**What the exercise asks**
Return a copy of every line in the data below that contains "r²SCAN".

(Stored items)
*** Begin section ***
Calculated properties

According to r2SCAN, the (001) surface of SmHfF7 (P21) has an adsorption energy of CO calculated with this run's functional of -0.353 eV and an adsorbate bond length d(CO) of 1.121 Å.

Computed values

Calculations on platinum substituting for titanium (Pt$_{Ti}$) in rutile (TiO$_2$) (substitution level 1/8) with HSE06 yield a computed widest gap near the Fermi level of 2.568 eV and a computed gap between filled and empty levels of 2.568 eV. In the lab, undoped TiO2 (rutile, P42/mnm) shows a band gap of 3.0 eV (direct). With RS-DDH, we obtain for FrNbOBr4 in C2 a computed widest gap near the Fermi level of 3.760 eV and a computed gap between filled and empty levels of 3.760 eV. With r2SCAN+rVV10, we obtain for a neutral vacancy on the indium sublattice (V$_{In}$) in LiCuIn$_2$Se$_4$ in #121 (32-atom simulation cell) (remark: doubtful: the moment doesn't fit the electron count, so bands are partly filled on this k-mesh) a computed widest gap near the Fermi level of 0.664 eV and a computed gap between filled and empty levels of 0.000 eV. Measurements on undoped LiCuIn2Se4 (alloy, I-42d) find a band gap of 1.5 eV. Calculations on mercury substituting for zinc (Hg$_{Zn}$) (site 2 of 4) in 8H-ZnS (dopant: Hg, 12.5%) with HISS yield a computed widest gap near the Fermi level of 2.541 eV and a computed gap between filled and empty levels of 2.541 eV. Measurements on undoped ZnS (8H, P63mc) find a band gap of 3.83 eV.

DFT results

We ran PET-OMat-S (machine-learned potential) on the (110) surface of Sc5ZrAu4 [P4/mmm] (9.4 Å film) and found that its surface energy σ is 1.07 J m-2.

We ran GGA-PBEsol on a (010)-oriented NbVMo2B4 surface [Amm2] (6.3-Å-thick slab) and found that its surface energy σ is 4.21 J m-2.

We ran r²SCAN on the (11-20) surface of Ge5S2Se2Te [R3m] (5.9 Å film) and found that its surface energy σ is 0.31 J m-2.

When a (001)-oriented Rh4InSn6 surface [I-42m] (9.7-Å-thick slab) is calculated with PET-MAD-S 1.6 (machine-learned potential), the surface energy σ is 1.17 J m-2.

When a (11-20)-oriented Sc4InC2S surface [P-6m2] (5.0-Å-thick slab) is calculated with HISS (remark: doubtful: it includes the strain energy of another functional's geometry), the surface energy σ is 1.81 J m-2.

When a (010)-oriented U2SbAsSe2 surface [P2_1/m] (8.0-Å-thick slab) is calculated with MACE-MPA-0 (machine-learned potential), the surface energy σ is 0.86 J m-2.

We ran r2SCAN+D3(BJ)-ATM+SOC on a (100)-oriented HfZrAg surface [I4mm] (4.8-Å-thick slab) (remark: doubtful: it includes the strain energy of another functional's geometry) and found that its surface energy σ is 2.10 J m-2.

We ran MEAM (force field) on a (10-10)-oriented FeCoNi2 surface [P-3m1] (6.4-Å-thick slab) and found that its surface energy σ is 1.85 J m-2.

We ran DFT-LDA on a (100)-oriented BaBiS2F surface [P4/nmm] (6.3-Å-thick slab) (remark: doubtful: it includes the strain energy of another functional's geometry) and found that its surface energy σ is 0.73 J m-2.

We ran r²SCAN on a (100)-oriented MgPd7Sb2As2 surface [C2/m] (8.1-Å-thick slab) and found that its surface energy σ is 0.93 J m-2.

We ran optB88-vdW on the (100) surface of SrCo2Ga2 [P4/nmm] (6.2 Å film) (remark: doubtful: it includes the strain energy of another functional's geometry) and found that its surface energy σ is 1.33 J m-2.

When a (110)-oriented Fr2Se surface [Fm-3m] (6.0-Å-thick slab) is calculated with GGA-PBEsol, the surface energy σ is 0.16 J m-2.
*** End section ***
**Exercise answer**
We ran r²SCAN on the (11-20) surface of Ge5S2Se2Te [R3m] (5.9 Å film) and found that its surface energy σ is 0.31 J m-2.
We ran r²SCAN on a (100)-oriented MgPd7Sb2As2 surface [C2/m] (8.1-Å-thick slab) and found that its surface energy σ is 0.93 J m-2.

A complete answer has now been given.